In December last year, the NPC boss, Nasir Kwarra, had indicated that the commission was prepared to conduct a nationwide census from June this year. Speaking at a press conference titled Accelerating Nigeria’s Demographic Dividend: Process and Progress so far, Kwarra had noted that the census had been delayed for five years and that the commission was in talks with the government for a directive. “We have been conducting enumeration area demarcation in the country; we’ve covered 460 local governments. Right now, we’re undertaking the exercise in 96 local governments throughout the country and by the end of June, we are hoping to finish the 774 local governments,” he had said. Previously, in October 2020, President Muhammadu Buhari had approved the sum of N10 billion for the Enumeration Area Demarcation (EAD) currently being conducted by the commission, together with an additional N4.5 billion to be included in the 2021 budget for the completion of the exercise, as part of the preparations for the next census.
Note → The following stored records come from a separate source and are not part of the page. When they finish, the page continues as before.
Relaxed structures from a DFT study of an O vacancy near the interface of amorphous Al2O3 on amorphous InGaZn4O7

They can include metastable forms and reference structures, such as a clean host or a free molecule. Learned potentials proposed many of the starting structures, and made any amorphous part.

A reaction's end (Al52Ga11H2In11O154Zn44, charge +2), relaxed in r2SCAN:
274
Lattice="11 0 0 0 11 0 0 0 25.5228" pbc="T T T"
O 2.207 0.326 0.026
Al 3.649 1.356 0.056
Zn 3.603 4.401 0.052
Zn 0.579 1.33 0.206
O 5.557 3.917 0.169
O 8.582 7.749 0.179
Al 10.714 4.579 0.362
Zn 2.283 6.965 0.366
Zn 10.541 7.904 0.425
Zn 5.117 8.64 0.386
Ga 6.665 0.502 0.528
O 7.027 9.731 0.592
In 7.577 5.815 0.659
O 3.233 8.84 0.79
Zn 8.629 2.321 1.414
O 3.009 5.603 1.445
O 6.031 7.198 1.44
O 3.981 1.883 1.714
O 10.432 1.566 1.827
O 6.89 1.371 2.135
O 7.775 3.998 2.064
O 0.882 7.612 2.1
In 7.757 8.45 2.133
O 10.869 4.476 2.154
In 5.725 3.205 2.271
Zn 4.473 6.532 2.385
Zn 1.369 5.707 2.577
O 8.727 6.611 2.59
Zn 2.373 8.9 2.605
Zn 10.672 10.902 2.768
Ga 3.063 0.967 3.043
O 9.541 9.355 2.988
O 1.669 10.69 3.025
Zn 0.334 2.779 3.171
O 4.874 4.88 3.316
Zn 10.481 7.664 3.516
In 8.944 4.821 3.649
O 3.796 7.921 3.627
O 6.959 9.595 3.663
O 2.161 2.424 3.819
O 4.39 0 3.862
Zn 6.311 0.645 3.873
O 5.502 2.529 4.386
Zn 5.262 8.986 4.419
O 1.953 5.469 4.454
In 3.439 3.845 4.647
Ga 8.645 10.008 4.632
O 10.191 3.369 4.711
O 10.282 0.169 4.79
Zn 5.753 5.748 4.808
O 0.928 8.412 4.866
Zn 1.081 10.373 5.027
O 9.946 6.336 5.082
Zn 2.602 7.308 5.066
O 7.568 5.016 5.29
O 7.668 0.437 5.383
O 6.351 7.379 5.559
Zn 4.255 0.497 5.746
In 0.375 4.823 5.738
Zn 9.407 1.569 5.912
Ga 8.122 6.856 5.938
O 8.893 8.662 5.89
O 4.641 4.678 6.09
O 2.384 0.183 6.219
In 6.441 3.256 6.183
O 5.085 9.755 6.214
In 10.763 7.983 6.587
O 1.802 3.548 6.657
O 3.234 7.716 6.846
Zn 6.637 10.807 6.928
Zn 1.479 1.626 7.031
O 5.378 1.472 7.052
Zn 5.268 8.091 7.146
O 8.182 2.48 7.154
O 0.548 6.152 7.429
Zn 2.768 9.59 7.451
O 10.669 1.419 7.607
O 8.637 6.849 7.796
O 0.804 9.281 7.765
Zn 4.653 5.137 7.961
O 6.212 4.054 8.239
Zn 2.251 6.819 8.226
Zn 9.687 2.841 8.537
Ga 1.959 3.837 8.499
O 6.731 9.76 8.543
Zn 4.226 1.207 8.581
O 5.57 6.813 8.551
Zn 10.972 10.776 8.626
Zn 6.957 2.339 8.774
O 2.561 2.134 8.906
Zn 7.257 5.612 8.891
Zn 10.216 5.679 8.89
O 3.816 10.333 8.937
O 3.089 5.129 9.122
In 8.175 8.46 9.139
O 0.384 3.951 9.416
O 8.774 4.449 9.354
O 9.44 10.043 9.735
O 2.657 7.682 9.909
O 5.642 1.458 9.988
O 8.53 2.019 10.063
O 1.106 0.008 10.238
O 10.649 7.015 10.229
Zn 4.784 7.425 10.158
Zn 5.695 10.331 10.156
O 7.59 6.981 10.547
In 2.797 9.732 10.694
Ga 8.561 0.358 10.827
In 2.066 1.749 10.953
Ga 1.26 7.237 11.03
Ga 8.395 3.632 11.093
Zn 3.468 5.057 11.223
Zn 0.379 4.416 11.344
O 4.728 8.987 11.294
Ga 5.395 2.56 11.424
O 6.6 3.976 11.391
Zn 10.767 9.946 11.354
O 7.105 10.556 11.518
O 3.678 3.19 11.621
Zn 9.243 6.945 11.624
O 9.568 4.88 11.85

Relaxed surfaces of Zn3MoO6 (P-421m)

Miller indices refer to the conventional cell with roughly a = 4.6 Å, c = 13.0 Å. A slab's termination, or an adsorbate's site, needn't be the most stable one. Unless it was free, the lattice is the bulk crystal's, which may come from another functional.

A (001) slab (2 Mo, 12 O and 6 Zn atoms), relaxed in r2SCAN+rVV10:
20
Lattice="4.6192 0 0 0 4.6192 0 0 0 24.288" pbc="T T F"
O 3.299 0.989 6.72
O 1.321 3.63 6.72
Mo 2.31 0 7.664
O 1.278 1.031 8.877
O 3.341 3.588 8.877
Zn 0 0 9.935
Zn 2.31 2.31 9.935
O 3.485 1.175 11.042
O 1.134 3.444 11.042
Zn 2.31 0 12.109
Zn 0 2.31 12.179
O 1.175 1.134 13.246
O 3.444 3.485 13.246
Zn 0 0 14.353
Zn 2.31 2.31 14.353
O 3.588 1.278 15.411
O 1.031 3.341 15.411
Mo 0 2.31 16.624
O 0.989 1.321 17.568
O 3.63 3.299 17.568
Relaxed structures: InGaSe2

One point defect at a time was put into InGaSe2: Se-on-Ga antisite; In vacancy; H interstitial. The perfect cell has 32 atoms. Its lattice was held, and the atoms relaxed.

A neutral Se-on-Ga antisite in InGaSe2 (P-6m2), 32-atom cell, spin-polarized, relaxed in PBE+D3(BJ) (GPAW):
32
Lattice="7.7895 0 0 -3.8948 6.7459 0 0 0 16.3672" pbc="T T T"
In 1.934 3.34 1.378
In 5.829 3.348 1.388
In -0.028 6.687 1.425
In 3.886 6.717 1.363
Se -0.014 2.214 2.736
Se 3.88 2.212 2.738
Se 1.954 5.585 2.744
Se -1.991 5.584 2.772
Se 1.838 3.364 5.768
Se 5.631 3.412 5.791
Se -0.034 6.684 5.822
Se 7.686 0.01 5.855
Ga -0.193 2.308 6.776
Ga 3.73 2.183 6.926
Ga 1.88 5.559 7.036
Ga -2.012 5.651 6.972
Se 0.154 2.79 9.136
Ga 3.801 2.144 9.369
Ga -1.983 5.681 9.412
Ga 2.08 5.558 9.49
Se 5.846 3.315 10.284
Se 0.059 0.085 10.53
Se 0.039 6.666 10.524
Se 2.751 3.675 10.939
Se 0.012 2.234 13.593
Se -1.954 5.575 13.603
Se 1.93 5.601 13.647
Se 3.913 2.163 13.68
In 1.955 3.336 14.974
In 5.861 3.339 14.982
In -3.886 6.73 14.953
In -0.027 6.667 15.029

A neutral In vacancy in InGaSe2 (P-6m2), 32-atom cell, spin-polarized, relaxed in PBE+D3(BJ) (GPAW):
{"group": "P3m1", "cell": {"a": 7.79, "c": 16.367}, "sites": [["Ga", "1c", "2/3", "1/3", 0.4218], ["Ga", "1c", "2/3", "1/3", 0.5728], ["Ga", "3d", 0.1658, 0.3317, 0.4218], ["Ga", "3d", 0.1658, 0.3317, 0.5727], ["In", "1a", 0, 0, 0.9972], ["In", "3d", 0.5066, 0.0132, 0.9122], ["In", "3d", 0.5066, 0.0133, 0.0823], ["Se", "1a", 0, 0, 0.3512], ["Se", "1a", 0, 0, 0.6433], ["Se", "1c", "2/3", "1/3", 0.174], ["Se", "1c", "2/3", "1/3", 0.8204], ["Se", "3d", 0.001, 0.5005, 0.353], ["Se", "3d", 0.001, 0.5005, 0.6416], ["Se", "3d", 0.143, 0.2861, 0.1304], ["Se", "3d", 0.143, 0.2861, 0.8641]]}

A neutral H interstitial in InGaSe2 (P-6m2), 32-atom cell, relaxed in PBE+D3(BJ) (GPAW):
{"group": "P-6m2", "cell": {"a": 7.79, "c": 16.367}, "sites": [["Ga", "2g", 0, 0, 0.106], ["Ga", "6n", 0.005, 0.5025, 0.0752], ["H", "1a", 0, 0, 0], ["In", "2h", "1/3", "2/3", 0.4154], ["In", "6n", 0.3334, 0.1667, 0.4151], ["Se", "2g", 0, 0, 0.3312], ["Se", "2h", "1/3", "2/3", 0.1474], ["Se", "6n", 0.0009, 0.5005, 0.3321], ["Se", "6n", 0.3478, 0.1739, 0.1483]]}

Relaxed structures: BaAg2HfO4

Films of BaAg2HfO4 with (010) faces were cut to different thicknesses. Each has the bulk's composition, and bare surfaces. Indices refer to the conventional cell of the ordered crystal (C2/m). The in-plane lattice was held at the bulk's, and all atoms relaxed.

The (010) surface of BaAg2HfO4 (C2/m), 5.1 Å film, relaxed in PBEsol (Quantum ESPRESSO):
24
Lattice="6.6842 -0.0006 0 -1.8844 12.3415 0 0 0 16.3946" pbc="T T F"
O 3.971 5.199 6.159
O 0.829 7.142 6.159
Ba 0 0 6.369
Ag 4.116 3.146 6.541
Ag 0.684 9.194 6.541
O 4.319 1.163 6.744
Hf 2.4 6.17 6.705
O 0.481 11.178 6.744
Hf 3.342 0 8.197
O 1.432 1.026 8.197
Ag 1.745 3.022 8.197
O 1.544 5.152 8.197
Ba -0.942 6.171 8.197
O 3.256 7.189 8.197
Ag 3.055 9.319 8.197
O 3.368 11.314 8.197
O 4.319 1.163 9.651
Hf 2.4 6.17 9.689
O 0.481 11.178 9.651
Ag 4.116 3.146 9.854
Ag 0.684 9.194 9.854
Ba 0 0 10.026
O 3.971 5.199 10.235
O 0.829 7.142 10.235

The (010) surface of BaAg2HfO4 (C2/m), 6.8 Å film, relaxed in PBEsol (Quantum ESPRESSO):
32
Lattice="6.6842 -0.0006 0 -1.8844 12.3415 0 0 0 18.0919" pbc="T T F"
Ba 0 0 6.252
O 3.907 5.241 6.343
O 0.893 7.1 6.343
O 4.348 1.197 6.536
O 0.452 11.144 6.536
Ag 4.056 3.208 6.552
Ag 0.744 9.133 6.552
Hf 2.4 6.17 7.139
Hf 3.342 0 7.725
O 1.523 1.026 7.985
Ba -0.942 6.171 8.049
O 3.277 11.315 7.985
Ag 1.616 3.029 8.323
Ag 3.183 9.312 8.323
O 1.512 5.09 8.498
O 3.288 7.25 8.498
O 4.23 1.08 9.594
O 0.57 11.261 9.594
Ag 4.126 3.141 9.768
Ag 0.674 9.199 9.768
Ba 0 0 10.043
O 4.22 5.144 10.107
O 0.58 7.196 10.107
Hf 2.4 6.17 10.366
Hf 3.342 0 10.953
Ag 1.686 2.962 11.539
Ag 3.114 9.379 11.539
O 1.394 4.973 11.556
O 3.406 7.368 11.556
O 1.835 0.929 11.748
O 2.965 11.411 11.748
Ba -0.942 6.171 11.84

The (010) surface of BaAg2HfO4 (C2/m), 8.5 Å film, relaxed in PBEsol (Quantum ESPRESSO):
40
Lattice="6.6842 -0.0006 0 -1.8844 12.3415 0 0 0 19.7892" pbc="T T F"
O 3.917 5.22 6.109
O 0.883 7.121 6.109
Ba 0 0 6.307
Ag 4.107 3.209 6.598
Ag 0.693 9.132 6.598
Hf 2.4 6.17 6.825
O 4.42 1.243 6.909
O 0.38 11.098 6.909
Ba -0.942 6.171 7.905
O 1.515 1.059 8.009
O 3.285 11.282 8.009
Hf 3.342 0 8.12
Ag 1.677 3.046 8.258
O 1.537 5.129 8.265
O 3.262 7.212 8.265
Ag 3.123 9.295 8.258
Ba 0 0 9.895
O 4.096 1.014 9.895
Ag 4.125 3.071 9.895
O 4.171 5.148 9.895
Hf 2.4 6.17 9.895
O 0.629 7.193 9.895
Ag 0.675 9.27 9.895
O 0.704 11.327 9.895
Ag 1.677 3.046 11.531
O 1.537 5.129 11.524
O 3.262 7.212 11.524
Ag 3.123 9.295 11.531
Hf 3.342 0 11.669
O 1.515 1.059 11.78
O 3.285 11.282 11.78
Ba -0.942 6.171 11.884
O 4.42 1.243 12.88
O 0.38 11.098 12.88
Hf 2.4 6.17 12.964
Ag 4.107 3.209 13.192
Ag 0.693 9.132 13.192
Ba 0 0 13.482
O 3.917 5.22 13.68
O 0.883 7.121 13.68
Relaxed structures: Mg2Si

In Mg2Si, one Mg atom in 32 was replaced by Er, Lu or Re. All runs used one cell of 48 atoms, in which the atoms and the lattice relaxed.

Lu substituting for Mg in Mg2Si (Fm-3m), 1 in 32, relaxed in r2SCAN:
{"group": "I-43m", "cell": {"a": 12.706}, "sites": [["Lu", "2a", 0, 0, 0], ["Mg", "6b", 0, 0, 0.5], ["Mg", "8c", 0.2497, 0.2497, 0.2497], ["Mg", "12d", 0, 0.25, 0.5], ["Mg", "12e", 0, 0, 0.2553], ["Mg", "24g", 0.0018, 0.2508, 0.7492], ["Si", "8c", 0.1253, 0.1253, 0.1253], ["Si", "24g", 0.1243, 0.3746, 0.3746]]}

Lu substituting for Mg in Mg2Si (Fm-3m), 1 in 32, relaxed in PBEsol:
{"group": "I-43m", "cell": {"a": 12.676}, "sites": [["Lu", "2a", 0, 0, 0], ["Mg", "6b", 0, 0, 0.5], ["Mg", "8c", 0.2495, 0.2495, 0.2495], ["Mg", "12d", 0, 0.25, 0.5], ["Mg", "12e", 0, 0, 0.2548], ["Mg", "24g", 0.002, 0.2508, 0.7492], ["Si", "8c", 0.1249, 0.1249, 0.1249], ["Si", "24g", 0.1243, 0.3746, 0.3746]]}

Re substituting for Mg in Mg2Si (Fm-3m), 1 in 32, relaxed in r2SCAN:
{"group": "I-43m", "cell": {"a": 12.609}, "sites": [["Mg", "6b", 0, 0, 0.5], ["Mg", "8c", 0.2462, 0.2462, 0.2462], ["Mg", "12d", 0, 0.25, 0.5], ["Mg", "12e", 0, 0, 0.2472], ["Mg", "24g", 0.0021, 0.2495, 0.7505], ["Re", "2a", 0, 0, 0], ["Si", "8c", 0.1156, 0.1156, 0.1156], ["Si", "24g", 0.1252, 0.3743, 0.3743]]}

Re substituting for Mg in Mg2Si (Fm-3m), 1 in 32, relaxed in PBEsol:
{"group": "I-43m", "cell": {"a": 12.582}, "sites": [["Mg", "6b", 0, 0, 0.5], ["Mg", "8c", 0.2456, 0.2456, 0.2456], ["Mg", "12d", 0, 0.25, 0.5], ["Mg", "12e", 0, 0, 0.2482], ["Mg", "24g", 0.0022, 0.2493, 0.7507], ["Re", "2a", 0, 0, 0], ["Si", "8c", 0.1146, 0.1146, 0.1146], ["Si", "24g", 0.1253, 0.3741, 0.3741]]}

Relaxed structures: ZrTi2C

Films of ZrTi2C with (11-20) faces were cut to different thicknesses. Each has the bulk's composition, and bare surfaces. Indices refer to the conventional cell of the ordered crystal (P63/mmc). The in-plane lattice was held at the bulk's, and all atoms relaxed.

The (11-20) surface of ZrTi2C (P63/mmc), 4.5 Å film, relaxed in PBEsol (Quantum ESPRESSO):
24
Lattice="15.2124 0 0 0 5.2507 0 0 0 16.0327" pbc="T T F"
C 0 2.625 6.534
C 7.606 2.625 6.534
Ti 8.758 0.989 6.629
Ti 14.061 0.989 6.629
Zr 3.803 1.857 6.571
Zr 11.409 3.394 6.571
Ti 1.152 4.262 6.629
Ti 6.454 4.262 6.629
C 0 0 8.016
C 7.606 0 8.016
Zr 11.409 0.791 8.016
Ti 1.217 1.76 8.016
Ti 6.389 1.76 8.016
Ti 8.823 3.491 8.016
Ti 13.996 3.491 8.016
Zr 3.803 4.46 8.016
Ti 8.758 0.989 9.403
Ti 14.061 0.989 9.403
Ti 1.152 4.262 9.403
Ti 6.454 4.262 9.403
Zr 3.803 1.857 9.462
C 0 2.625 9.499
C 7.606 2.625 9.499
Zr 11.409 3.394 9.462

The (11-20) surface of ZrTi2C (P63/mmc), 6.1 Å film, relaxed in PBEsol (Quantum ESPRESSO):
32
Lattice="15.2124 0 0 0 5.2507 0 0 0 17.549" pbc="T T F"
C 0 2.625 6.54
C 7.606 2.625 6.54
Ti 8.76 1.016 6.581
Ti 14.059 1.016 6.581
Zr 3.803 1.407 6.63
Zr 11.409 3.843 6.63
Ti 1.153 4.235 6.581
Ti 6.453 4.235 6.581
C 0 0 7.937
C 7.606 0 7.937
Zr 11.409 1.247 8.025
Zr 3.803 4.004 8.025
Ti 1.171 1.764 8.059
Ti 6.435 1.764 8.059
Ti 8.777 3.486 8.059
Ti 14.041 3.486 8.059
Ti 8.777 0.861 9.49
Ti 14.041 0.861 9.49
Zr 3.803 1.379 9.524
Zr 11.409 3.872 9.524
Ti 1.171 4.39 9.49
Ti 6.435 4.39 9.49
C 0 2.625 9.612
C 7.606 2.625 9.612
Zr 11.409 1.218 10.919
Zr 3.803 4.033 10.919
C 0 0 11.009
C 7.606 0 11.009
Ti 1.153 1.61 10.968
Ti 6.453 1.61 10.968
Ti 8.76 3.641 10.968
Ti 14.059 3.641 10.968

The (11-20) surface of ZrTi2C (P63/mmc), 7.6 Å film, relaxed in PBEsol (Quantum ESPRESSO):
40
Lattice="15.2124 0 0 0 5.2507 0 0 0 19.0653" pbc="T T F"
Ti 8.814 1.039 6.635
Ti 14.004 1.039 6.635
C 0 2.625 6.565
C 7.606 2.625 6.565
Ti 1.208 4.212 6.635
Ti 6.398 4.212 6.635
Zr 3.803 1.011 6.66
Zr 11.409 4.239 6.66
C 0 0 7.932
C 7.606 0 7.932
Ti 1.185 1.751 8.029
Ti 6.421 1.751 8.029
Ti 8.791 3.5 8.029
Ti 14.027 3.5 8.029
Zr 11.409 1.773 8.107
Zr 3.803 3.477 8.107
Zr 3.803 0.843 9.533
Ti 8.742 0.876 9.533
Ti 14.077 0.876 9.533
C 0 2.625 9.533
C 7.606 2.625 9.533
Ti 1.135 4.375 9.533
Ti 6.471 4.375 9.533
Zr 11.409 4.408 9.533
Ti 1.185 1.751 11.036
Ti 6.421 1.751 11.036
Zr 11.409 1.773 10.959
Zr 3.803 3.477 10.959
Ti 8.791 3.5 11.036
Ti 14.027 3.5 11.036
C 0 0 11.133
C 7.606 0 11.133
Zr 3.803 1.011 12.406
Ti 8.814 1.039 12.431
Ti 14.004 1.039 12.431
Ti 1.208 4.212 12.431
Ti 6.398 4.212 12.431
Zr 11.409 4.239 12.406
C 0 2.625 12.5
C 7.606 2.625 12.5
Relaxed structures: MgYPd2

One point defect at a time was put into MgYPd2: Mg vacancy; Y vacancy. The perfect cell has 32 atoms. Its lattice was held, and the atoms relaxed.

A neutral Mg vacancy in MgYPd2 (P4/mmm), 32-atom cell, relaxed in r2SCAN:
{"group": "I4/mmm", "cell": {"a": 9.569, "c": 13.061}, "sites": [["Mg", "2b", 0, 0, 0.5], ["Mg", "4c", 0, 0.5, 0], ["Mg", "8h", 0.2495, 0.2495, 0], ["Pd", "16n", 0, 0.2446, 0.386], ["Pd", "16n", 0, 0.2566, 0.1115], ["Y", "4d", 0, 0.5, 0.25], ["Y", "4e", 0, 0, 0.2338], ["Y", "8f", 0.25, 0.25, 0.25]]}

A neutral Mg vacancy in MgYPd2 (P4/mmm), 32-atom cell, relaxed in PBEsol:
{"group": "I4/mmm", "cell": {"a": 9.504, "c": 12.932}, "sites": [["Mg", "2b", 0, 0, 0.5], ["Mg", "4c", 0, 0.5, 0], ["Mg", "8h", 0.2492, 0.2492, 0], ["Pd", "16n", 0, 0.245, 0.385], ["Pd", "16n", 0, 0.2555, 0.1124], ["Y", "4d", 0, 0.5, 0.25], ["Y", "4e", 0, 0, 0.2344], ["Y", "8f", 0.25, 0.25, 0.25]]}

A neutral Y vacancy in MgYPd2 (P4/mmm), 32-atom cell, relaxed in r2SCAN:
{"group": "I4/mmm", "cell": {"a": 9.569, "c": 13.061}, "sites": [["Mg", "4d", 0, 0.5, 0.25], ["Mg", "4e", 0, 0, 0.2386], ["Mg", "8f", 0.25, 0.25, 0.25], ["Pd", "16n", 0, 0.2494, 0.3706], ["Pd", "16n", 0, 0.2601, 0.1471], ["Y", "2b", 0, 0, 0.5], ["Y", "4c", 0, 0.5, 0], ["Y", "8h", 0.2265, 0.2265, 0]]}

A neutral Y vacancy in MgYPd2 (P4/mmm), 32-atom cell, relaxed in PBEsol:
{"group": "I4/mmm", "cell": {"a": 9.504, "c": 12.932}, "sites": [["Mg", "4d", 0, 0.5, 0.25], ["Mg", "4e", 0, 0, 0.239], ["Mg", "8f", 0.25, 0.25, 0.25], ["Pd", "16n", 0, 0.2496, 0.371], ["Pd", "16n", 0, 0.2596, 0.1454], ["Y", "2b", 0, 0, 0.5], ["Y", "4c", 0, 0.5, 0], ["Y", "8h", 0.2281, 0.2281, 0]]}

Relaxed structures from a DFT study of the gas-phase silylation MoF5 + Si2H6 → Mo(SiH3)F4 + SiH3F

They can include metastable forms and fragments. Learned potentials proposed many of the starting structures.

A free molecule (4 F, 3 H, 1 Mo and 1 Si atoms, doublet), relaxed in ωB97X-D3(BJ):
9
pbc="F F F"
Mo 0.804 0.642 0.501
F 0.099 1.372 1.994
F 1.235 -0.927 1.45
F 0.297 2.154 -0.494
F 2.325 0.503 -0.461
Si -0.967 -0.737 -0.618
H -1.845 -1.19 0.487
H -0.238 -1.871 -1.236
H -1.71 0.054 -1.624
Relaxed crystal structures

La2Br3Cl3 (P-6), relaxed in r2SCAN+D3:
{"group": "P-6", "cell": {"a": 7.706, "c": 4.437}, "sites": [["La", "1c", "1/3", "2/3", 0], ["La", "1f", "2/3", "1/3", 0.5], ["Cl", "3j", 0.4074, 0.3213, 0], ["Br", "3k", 0.6373, 0.7226, 0.5]]}

SrLaBrF4 (R3m), relaxed in r2SCAN+D3:
{"group": "R3m", "cell": {"a": 4.165, "c": 24.687}, "sites": [["Br", "3a", 0, 0, 0], ["La", "3a", 0, 0, 0.7583], ["Sr", "3a", 0, 0, 0.2305], ["F", "3a", 0, 0, 0.422], ["F", "3a", 0, 0, 0.1277], ["F", "3a", 0, 0, 0.8507], ["F", "3a", 0, 0, 0.5725]]}

Rb2LaBrF4 (P4/mmm), relaxed in r2SCAN+D3:
{"group": "P4/mmm", "cell": {"a": 4.11, "c": 10.312}, "sites": [["La", "1a", 0, 0, 0], ["F", "4i", 0, 0.5, 0.1283], ["Rb", "2h", 0.5, 0.5, 0.3115], ["Br", "1b", 0, 0, 0.5]]}

La(SO4)Br (R3m), relaxed in r2SCAN+D3:
{"group": "R3m", "cell": {"a": 5.267, "c": 15.023}, "sites": [["La", "3a", 0, 0, 0], ["Br", "3a", 0, 0, 0.1994], ["S", "3a", 0, 0, 0.7471], ["O", "3a", 0, 0, 0.8441], ["O", "9b", 0.8484, 0.1516, 0.7116]]}

LaHBr2 (P63/mmc), relaxed in r2SCAN+D3:
{"group": "P6_3/mmc", "cell": {"a": 4.099, "c": 14.089}, "sites": [["La", "2c", "1/3", "2/3", 0.25], ["Br", "4f", "1/3", "2/3", 0.6116], ["H", "2b", 0, 0, 0.25]]}

LaBr2F (P63/mmc), relaxed in r2SCAN+D3:
{"group": "P6_3/mmc", "cell": {"a": 4.209, "c": 14.095}, "sites": [["La", "2c", "1/3", "2/3", 0.25], ["Br", "4f", "1/3", "2/3", 0.6107], ["F", "2b", 0, 0, 0.25]]}

La2BrClF4 (R3m), relaxed in r2SCAN+D3:
{"group": "R3m", "cell": {"a": 4.166, "c": 31.079}, "sites": [["La", "3a", 0, 0, 0.113], ["La", "3a", 0, 0, 0.8944], ["Br", "3a", 0, 0, 0.715], ["Cl", "3a", 0, 0, 0.2856], ["F", "3a", 0, 0, 0.4521], ["F", "3a", 0, 0, 0.8169], ["F", "3a", 0, 0, 0.1901], ["F", "3a", 0, 0, 0.5554]]}

LaLuBr2F4 (R3m), relaxed in r2SCAN+D3:
{"group": "R3m", "cell": {"a": 4.036, "c": 31.539}, "sites": [["La", "3a", 0, 0, 0.1118], ["Lu", "3a", 0, 0, 0.8871], ["Br", "3a", 0, 0, 0.7138], ["Br", "3a", 0, 0, 0.2804], ["F", "3a", 0, 0, 0.4511], ["F", "3a", 0, 0, 0.8176], ["F", "3a", 0, 0, 0.1878], ["F", "3a", 0, 0, 0.5488]]}

BaLaBrF4 (R3m), relaxed in r2SCAN+D3:
{"group": "R3m", "cell": {"a": 4.269, "c": 25.412}, "sites": [["Br", "3a", 0, 0, 0], ["La", "3a", 0, 0, 0.7554], ["Ba", "3a", 0, 0, 0.2301], ["F", "3a", 0, 0, 0.42], ["F", "3a", 0, 0, 0.1218], ["F", "3a", 0, 0, 0.8445], ["F", "3a", 0, 0, 0.5736]]}
Relaxed structures: MnPd

The crystal structure of MnPd was changed from CsCl type to CuPt type or P-6m2. The composition was held, and the atoms and the lattice relaxed within each structure's symmetry.

MnPd (R-3m), spin-polarized, not the ground state, relaxed in PBEsol (GPAW):
{"group": "R-3m", "cell": {"a": 2.808, "c": 12.667}, "sites": [["Mn", "3a", 0, 0, 0], ["Pd", "3b", 0, 0, 0.5]]}

MnPd (P-6m2), spin-polarized, not the ground state, relaxed in PBEsol (GPAW):
{"group": "P-6m2", "cell": {"a": 2.811, "c": 4.244}, "sites": [["Mn", "1f", "2/3", "1/3", 0.5], ["Pd", "1c", "1/3", "2/3", 0]]}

Subsequently, last month, the NPC said that it was awaiting President Buhari’s approval to conduct a national census by the first quarter of 2022. A federal commissioner and chairman of the Public Affairs Committee of the commission, Mr. Abdulmalik Durunguwa, said it was strategising and working hard to ensure that the mistakes of the past were corrected by conducting an accurate and reliable census. According to him, the demarcation, a prelude to the conduct of the national census, was gaining momentum nationwide. To say the very least, we are opposed to any population census either in 2021 or 2022. There are no valid grounds for such a prodigiously wasteful exercise. In the first instance, it is scandalous that anyone would be talking about a population census when vast portions of the country’s territory are in the hands of terrorists. Time and again, state governors, especially in the northern part of the country, have raised the alarm over the infiltration and virtual takeover of their jurisdictions by bandits, kidnappers and other apostles of naked terror and brutality. Across the country, nomadic herdsmen are making life unbearable for Nigerians, shedding farmers’ blood at will and committing rape, murder and brigandage in towns and on the highways while officials of the Buhari administration dawdle and dither about their responsibilities.
More fundamentally, it is improper to be proposing yet another census when it is a fact that hardly anybody believes that the results of such exercises are a reflection of the realities on the ground. From the First Republic to the present, census figures have always been manipulated for political purposes. Former Bayelsa State governor and senator representing Bayelsa West in the National Assembly, Seriake Dickson, recently had occasion to point out to the inadmissibility of past census figures, suggesting that the state would not have the ridiculous figures officially allocated to it if it had the establishment on its side when those figures were churned out during military rule.
There is simply no structure in place for a proper census. Rather than a population census, what the country needs for now is restructuring. A restructured polity would allow for data-driven census figures. The proposed population and housing census should be suspended. It is not feasible this year and there is nothing to suggest that 2022 will be different in any way. We endorse the resolution by the House of Representatives and urge the Buhari government to abide by it.